The French crown’s failure to learn from the causes of the American War for Independence was the final nail in its coffin. A war waged over the British crown’s inability to listen to its subjects taught the French king nothing, and he paid the ultimate price in return. Trump risks traveling down a similar road, and must recognize the changes that must be made if he wants any hope of avoiding further conflict.
The wealth inequality of the Gilded Age was subdued by an economic disaster and two world wars. To dodge another half-century of growing wealth inequality, with stagnating progress and harm to America’s position as a global power, we must implore those in power to listen to the alarm bells going off today.
Recent off-year elections in New York City, Virginia and New Jersey have shown that the issues of wealth inequality and affordability have taken center stage with voters.
Zohran Mamdani, a democratic socialist who won the New York City mayoral race, built a campaign on promising to solve wealth inequality that deeply resonated with voters nationwide. While many fear an imagined communist revolution brewing, they would be right to recognize that people are frustrated. As history has shown us, the population can only bear grievances up until a certain point.
Socialism skeptics must offer an alternate solution to the cost of living crisis, as denying the feelings of the public has been proven time and again to be the strategy of a failing government.
Entering into another Gilded Age benefits no one in the long run. Forcing workers to slave away for low wages decimates national progress, while wealth accumulated by the top 1% seldom lasts more than three generations.
With no winners and only losers, it is imperative that we listen to the lessons of the past and avoid replaying the same old stories of progress, stagnation and eventually conflict.
The wealthy cannot stay wealthy without consequences. No matter how many unions they bust, workers they underpay or government positions they attempt to influence, history proves that hoarding wealth cannot last. The money the rich accumulate will eventually return back into the public coffers. History offers two choices for the absurdly wealthy to do so: voluntarily giving up large portions of their fortunes in a controlled manner established within the preexisting system, or spending exorbitant amounts to suppress dissent until the pot boils over.
With a full year until midterm elections, America has few chances left to avoid slipping into a second Gilded Age. If both parties want a fighting chance in next year’s midterms, they must run candidates who can hear the alarms and act accordingly, instead of flaunting wealth while millions face hunger. We need candidates who are not scared to fight wealth inequality, or else we run the risk of descending into another period of isolation and stagnation, which history tells us can only be fixed through disaster.
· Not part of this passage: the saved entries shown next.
Within DFT (r2SCAN), LaRhSbO6 (P312) is found to have a mean Bader charge on lanthanum atoms of 2.30 e, a mean Bader charge on rhodium atoms of 1.66 e, a mean Bader charge on antimony atoms of 3.02 e and a mean Bader charge on oxygen atoms of -1.16 e.
Mg2Cs2Po3 (C2/m) was studied in r²SCAN+rVV10, where its formation enthalpy equals -0.99 eV per atom.
Ca2Rh3PtSn4 intermetallic (P-4m2) was studied in DFT (r2SCAN), where its hyperbolic spectral bandwidth Δ(ħω) equals 0.00 eV and its ⟨ε2^inter⟩ (800–2500 nm) equals 41.
Ca3Mg5Ag (P-62m) was studied in DFT (r2SCAN), where its formation enthalpy equals -0.10 eV per atom.
the francium nickel iron fluoride FrNiFeF6 (Imma) was studied in r²SCAN+U, where its saturation magnetic polarisation Js equals 0.25 T.
Within DFT (r2SCAN), the niobium iridium germanide NbIrGe (Pnma) is found to have a density of states at the Fermi energy including spin-orbit interaction of 0.21 per eV per atom.
Within DFT (r2SCAN), Mo2Cs3O6F3 (P63/mmc) is found to have a Vzz at the Mo nucleus of 10.1 ×10²¹ V/m², an asymmetry parameter η of the Mo EFG tensor of 0.00, an absolute value of eQV_zz/h at the molybdenum nucleus of 5.36 MHz, a highest Mo NQR frequency of 1.61 MHz, a Vzz at the O nucleus of 1.86 ×10²¹ V/m² and an asymmetry parameter η of the O EFG tensor of 0.69.
Within r²SCAN+U+rVV10 shifted to the HSE06 gap, the manganese iron bromide MnFeBr4 (C2/m) is found to have a static refractive index n(0) of 1.97, a high-frequency relative permittivity of 3.88, a refractive index at a wavelength of 589 nm of 2.02, a birefringence Δn at long wavelengths of 0.065, a birefringence Δn at 589 nm of 0.074 and a νd of 27.
Within DFT (r2SCAN), the barium hafnium hydride BaHfH6 (P2/c) is found to have a hole effective mass at 6 degrees from the crystallographic a direction of 0.59 m_e, a hole mass 6° off the ab-plane normal of 1.1 m_e and a hole effective mass along [010] of 2.2 m_e.
Within DFT (r2SCAN), Ag4Al3 intermetallic (Cm) is found to have an Im ε_inter at ħω = 3 eV of 9.5 and an Im ε_inter at ħω = 5 eV of 3.4.
the gadolinium magnesium platinum germanide Gd3Mg3PtGe2 (P-62m) was studied in DFT (r2SCAN), where its magnetic moment equals 0.00 μ_B/atom.
FeLa3SrLiO8 (Amm2) was studied in r²SCAN+U, where its largest sphere-integrated spin magnetic moment equals 3.15 μ_B.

Calculations on AgAl2S3Br in Cm with LDA (remark: doubtful: it includes the strain energy of another functional's geometry) yield a formation energy of -1.0 eV/atom.
Calculations on MoPt2-type Pt<sub>2</sub>W with GGA-PBEsol yield a formation energy of -0.4 eV/atom.
Calculations on tetragonal In<sub>4</sub>AuRh in P4/mmm with GGA-PBEsol yield a formation energy of -0.3 eV/atom.
With r²SCAN, we obtain for RbEuO2 in R-3m a formation energy of -2.6 eV/atom.
With GGA-PBEsol, we obtain for MgAs2 in I4122 a formation energy of -0.3 eV/atom.
With r²SCAN, we obtain for orthorhombic Ga<sub>2</sub>InAuLa in Imm2 a formation energy of -0.7 eV/atom.
With SG4, we obtain for monoclinic InAlK<sub>2</sub>Sb<sub>2</sub> in P2<sub>1</sub>/m (4 + 4 superlattice) (remark: doubtful: it includes the strain energy of another functional's geometry) a formation energy of -0.2 eV/atom.
With GGA-PBEsol, we obtain for PdPtNi2Ge2 in P4mm (1 + 1 superlattice) a formation energy of -0.5 eV/atom.
Calculations on PtSn4-type Sn<sub>4</sub>Ir with mBEEF yield a formation energy of -0.2 eV/atom.
With SCAN, we obtain for orthorhombic SrBaOTe in Pma2 (2 + 2 superlattice) (remark: doubtful: it includes the strain energy of another functional's geometry) a formation energy of -2.5 eV/atom.
With GGA-PBEsol, we obtain for tetragonal TiCo<sub>2</sub>Si<sub>2</sub> in I4/mmm a formation energy of -0.7 eV/atom.
With SevenNet-0 (machine-learned potential), we obtain for AlB2-type CrB2 in P6/mmm a formation energy of -0.4 eV/atom. As measured, it has a formation enthalpy of -130 kJ/mol (298 K).
Calculations on η-Sn<sub>4</sub>Au in Ccce with r²SCAN yield a formation energy of 0.0 eV/atom. As measured, Sn4Au (η, Aea2) has a formation enthalpy of -38.7 kJ/mol (273 K).
Calculations on HfNi2Si2 in I4/mmm with r²SCAN yield a formation energy of -0.8 eV/atom.
Calculations on rock-salt niobium(IV) carbide with GGA-PBEsol yield a formation energy of -0.6 eV/atom. In the lab, NbC (Fm-3m) shows a formation enthalpy of -140.6 kJ/mol (fcc, 298 K).
With GGA-PBEsol, we obtain for monoclinic PtCoHf<sub>2</sub> in P2<sub>1</sub>/m a formation energy of -0.8 eV/atom.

With HISS, we obtain for the (10-11) surface of CoCu (space group R-3m) (4.3 Å film) a calculated E$_{gap}$ of 0.0 eV. Calculations on the (110) surface of Pd8Te (space group I4/mmm) (11.7 Å film) with HISS yield a calculated E$_{gap}$ of 0.0 eV.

Students here at USD should take a keen interest in who and what each party supports in the coming year, and must facilitate open, positive discourse whenever possible. The results of next year’s midterms and the policies our elected officials support and stop will be crucial in setting our course for decades to come.
As college students looking to graduate and join the workforce, it is imperative that we all work together to find a solution to this problem that threatens to bring years of domestic and international progress to a standstill.